On 2020/3/19 AM 2:16, Kees Cook wrote:
> On Fri, Feb 07, 2020 at 08:25:48PM +0800, WeiXiong Liao wrote:
>> Support recorder for console. To enable console recorder, just make
>> console_size be greater than 0 and a multiple of 4096.
>>
>> Signed-off-by: WeiXiong Liao <liaoweixiong@allwinnertech.com>
>> ---
>>  fs/pstore/Kconfig          |  12 ++++++
>>  fs/pstore/blkoops.c        |  11 +++++
>>  fs/pstore/blkzone.c        | 101 ++++++++++++++++++++++++++++++++++-----------
>>  include/linux/blkoops.h    |   6 ++-
>>  include/linux/pstore_blk.h |   8 +++-
>>  5 files changed, 112 insertions(+), 26 deletions(-)
>>
>> diff --git a/fs/pstore/Kconfig b/fs/pstore/Kconfig
>> index bbf1fdb5eaa7..5f0a42823028 100644
>> --- a/fs/pstore/Kconfig
>> +++ b/fs/pstore/Kconfig
>> @@ -198,6 +198,18 @@ config PSTORE_BLKOOPS_PMSG_SIZE
>>  	  NOTE that, both kconfig and module parameters can configure blkoops,
>>  	  but module parameters have priority over kconfig.
>>  
>> +config PSTORE_BLKOOPS_CONSOLE_SIZE
>> +	int "console size in kbytes for blkoops"
>> +	depends on PSTORE_BLKOOPS
>> +	depends on PSTORE_CONSOLE
>> +	default 64
> 
> Same tricks here as for the PMSG.
> 

Same reply as for the PMSG.

>> +	help
>> +	  This just sets size of console (console_size) for pstore/blk.

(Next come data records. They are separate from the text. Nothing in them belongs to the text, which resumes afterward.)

Estimates from a network trained on simulations for materials that may not exist (not simulated directly):

Compound & Space group & System & Method & Remark & Result \\
\hline
Y$_2$CaTe$_3$ & No. 164 & (01$\bar{1}$3) surface & ML-r²SCAN+rVV10 & - & work function 2.97 eV \\
BaTe$_3$S$_6$ & No. 36 & - & ML-r²SCAN+rVV10 & - & bulk modulus 25.6 GPa \\
In$_2$LaTl$_2$Cl$_6$ & No. 12 & - & ML-r²SCAN+rVV10 & - & electron effective mass 1.21 m_e \\
Lu$_5$Gd$_3$O$_{12}$ & No. 14 & temperature: 300 & ML-r²SCAN & - & mean lattice thermal conductivity with one isotope of each element at 300 K by the Boltzmann equation in r2SCAN 4.5 W/(m K) \\
interface between YNi$_3$ and Ge(110) & - & - & ML-r²SCAN & - & interface energy -0.34 J/m² \\
amorphous Si78Mg15Sr7 oxynitride with 21% N & - & - & ML-r²SCAN & a learned potential made the glass & formation energy -2.50 eV/atom \\
GaInSe$_2$I$_2$ & No. 14 & - & ML-r²SCAN+rVV10 & - & hole mass 2.04 m_e \\
VMnNi$_6$ & No. 225 & (1 1 0) surface & ML-r²SCAN & - & work function 4.34 eV \\
IrRhSr & No. 74 & (3 0 1) surface & ML-r²SCAN & - & surface energy 1.40 J/m2 \\
SiO$_2$/crystalline Zr$_3$HfC$_4$ interface & - & - & ML-r²SCAN & a learned potential made the glass; this method failed a lab check & effective work function 4.26 eV \\
Ta2CrRh & P4/mmm & - & ML-r²SCAN & - & shear modulus 77 GPa \\
CsRbSe & R-3 & - & ML-r²SCAN+rVV10 & - & estimated band gap 2.31 eV \\
Tl$_2$SbP$_3$O$_{12}$ & No. 15 & - & ML-r²SCAN+U & - & electron effective mass 1.32 m_e \\
cubic ZrC(100) on a cubic ScPd$_3$(100) substrate & - & - & ML-r²SCAN+rVV10 & this method failed a lab check & work of separation 2.79 J/m² \\
Sr$_8$Si$_{11}$ & No. 44 & - & ML-r²SCAN & - & plasma frequency 1.90 eV \\
ordered Rb$_{0.5}$Cs$_{0.5}$I & No. 166 & - & ML-HSE06 & - & estimated band gap 4.92 eV \\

The
>> +	  size is in KB and must be a multiple of 4.
>> +
>> +	  NOTE that, both kconfig and module parameters can configure blkoops,
>> +	  but module parameters have priority over kconfig.
>> +
>>  config PSTORE_BLKOOPS_BLKDEV
>>  	string "block device for blkoops"
>>  	depends on PSTORE_BLKOOPS
>> diff --git a/fs/pstore/blkoops.c b/fs/pstore/blkoops.c
>> index 02e6e4c1f965..05990bc3b168 100644
>> --- a/fs/pstore/blkoops.c
>> +++ b/fs/pstore/blkoops.c
>> @@ -20,6 +20,10 @@
>>  module_param(pmsg_size, long, 0400);
>>  MODULE_PARM_DESC(pmsg_size, "pmsg size in kbytes");
>>  
>> +static long console_size = -1;
>> +module_param(console_size, long, 0400);
>> +MODULE_PARM_DESC(console_size, "console size in kbytes");
>> +
>>  static int dump_oops = -1;
>>  module_param(dump_oops, int, 0400);
>>  MODULE_PARM_DESC(total_size, "whether dump oops");
>> @@ -70,6 +74,12 @@
>>  #define DEFAULT_PMSG_SIZE 0
>>  #endif
>>  
>> +#ifdef CONFIG_PSTORE_BLKOOPS_CONSOLE_SIZE
>> +#define DEFAULT_CONSOLE_SIZE CONFIG_PSTORE_BLKOOPS_CONSOLE_SIZE
>> +#else
>> +#define DEFAULT_CONSOLE_SIZE 0
>> +#endif
>> +
>>  #ifdef CONFIG_PSTORE_BLKOOPS_DUMP_OOPS
>>  #define DEFAULT_DUMP_OOPS CONFIG_PSTORE_BLKOOPS_DUMP_OOPS
>>  #else
>> @@ -124,6 +134,7 @@ int blkoops_register_device(struct blkoops_device *bo_dev)
>>  
>>  	verify_size(dmesg_size, DEFAULT_DMESG_SIZE, 4096);
>>  	verify_size(pmsg_size, DEFAULT_PMSG_SIZE, 4096);
>> +	verify_size(console_size, DEFAULT_CONSOLE_SIZE, 4096);
>>  #undef verify_size
>>  	dump_oops = !!(dump_oops < 0 ? DEFAULT_DUMP_OOPS : dump_oops);
>>  
>> diff --git a/fs/pstore/blkzone.c b/fs/pstore/blkzone.c
>> index a3464252d52e..9a7e9b06ccf7 100644
>> --- a/fs/pstore/blkzone.c
>> +++ b/fs/pstore/blkzone.c
>> @@ -88,9 +88,11 @@ struct blkz_zone {
>>  struct blkz_context {
>>  	struct blkz_zone **dbzs;	/* dmesg block zones */
>>  	struct blkz_zone *pbz;		/* Pmsg block zone */
>> +	struct blkz_zone *cbz;		/* console block zone */
>>  	unsigned int dmesg_max_cnt;
>>  	unsigned int dmesg_read_cnt;
>>  	unsigned int pmsg_read_cnt;
>> +	unsigned int console_read_cnt;
>>  	unsigned int dmesg_write_cnt;
>>  	/*
>>  	 * the counter should be recovered when recover.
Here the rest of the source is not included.